> Ok, thanks, this seems to have solved it.
> So the %nonassoc says to the parser that
> (REP block) ATOM
> is the right decision as opposed to
> REP (block ATOM)
> right?

%token declares its arguments as tokens but
does not give them any precedence level.

%left, %right, and %nonassoc also declare their
arguments as tokens.  in addition, each such line
introduces a new precedence level stronger than
the ones introduced by previous lines.

if a shift/reduce conflict involves different precedences,
the stronger precedence always wins.

if a shift/reduce conflict is a tie between identical precedences,
the resolution depends on which of the three lines
(%left, %right, or %nonassoc) introduced the precedence.

precedences introduced by %left resolve the tie
by reducing; this creates left-to-right associativity (x-y-z).

precedences introduced by %right resolve the tie
by shifting; this creates right-to-left associativity (x^y^z in hoc).

precedences introduced by %nonassoc do not resolve
the tie.  they leave it as a conflict that gets reported.

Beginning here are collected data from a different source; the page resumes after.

Estimates from a network trained on simulations for known or invented materials (not calculations)

Crystal; Space group; Case; Functional; Result
Hf8Mn3FeCo3Pt; P21/m; (001) surface; ML-r2SCAN; WF 4.0 eV
La2Ni3/H-terminated diamond(100) Schottky junction; -; -; ML-r2SCAN; interfacial energy γ 1.0 J m⁻²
## BaInPS in P1, #1
ML-DD-r²SCANH with spin-orbit coupling results
estimated electronic band gap: 2.3 eV

## LiC₂N₄ in Pbcm, #57
ML-r²SCAN results
shear modulus: 15 GPa

## Bi(0001)/single-layer BiOCl
ML-r²SCAN+rVV10 results
unrelaxed separation energy per unit area: 0.3 J m-2

## P2Po2O9 in Cc, Cl on O's site
ML-r²SCAN with HSE06 band edges results
remark: further charges may be stable
(+1/0) CTL above the VBM: 3.5 eV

ML-r2SCAN+rVV10 predicts that the (110) Sb2 Sc1 Y3 surface (Immm) has a work function of 3.28 eV.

| compound | space group | functional | spin polarisation of current [%] |
|---|---|---|---|
| Th7Zn7NiRh | P-1, triclinic | ML-r²SCAN | 0 |
| FePd4Rh3 | Pmmn, orthorhombic | ML-r²SCAN | 23 |
| Ba2NiIr | R3m, rhombohedral | ML-r²SCAN+rVV10 | 13 |
| Fe4Ga5Au | Fmmm, orthorhombic | ML-r²SCAN | 51 |
| CaInMn2O6 | C2/m, monoclinic | ML-r²SCAN+U | 100 |
| CuMnZn2Se4 | I-42m, tetragonal | ML-r²SCAN+rVV10 | 100 |
| Ni3Rh3Pt2 | C2/m, monoclinic | ML-r²SCAN | 4 |
| La4VN | Cmc21, orthorhombic | ML-r²SCAN | -2 |
| B1 NpSb | - | ML-r²SCAN+rVV10 | 50 |
| Y2AlV3Cu16Si2 | Cm, monoclinic | ML-r²SCAN | -5 |
| Fe2Ni2GeSi | Pmc21 | ML-r²SCAN | 60 |
| LaCoTl | P63/mmc, hexagonal | ML-r²SCAN | 27 |
| RuAuCo6 | Amm2 | ML-r²SCAN | 43 |
| EuSiGe2O7 | C2, monoclinic | ML-r²SCAN | 42 |
| Y24Hf7ZrMn8 | Cmcm, orthorhombic | ML-r²SCAN | 4 |
| Mn9V4Co3Pd36Pt12 | Cm, monoclinic | ML-r²SCAN | 18 |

if you're defining a precedence that is not intended
to be associative, much of the time it doesn't matter
which you pick, because your grammar is likely to
be such that ties never happen.  but %nonassoc is
still the safe choice.

in the running example, %nonassoc by itself
doesn't say which of those two is right.  it just
defines a precedence for ATOM, which is used
as the precedence for shifting ATOM.
because the REP block and block block rules
have precedences too, the ambiguity can be
resolved by comparing the precedences.
which way things get resolved depends on whether
the %nonassoc line comes before or after the
other precedences, not on the meaning of %nonassoc.

i said

> %left '+'
> %left REP
> %nonassoc ATOM

and that will give you REP block ATOM == REP (block ATOM)
which is probably not what you want.  to tweak it,
just move the %nonassoc line above the two %left lines.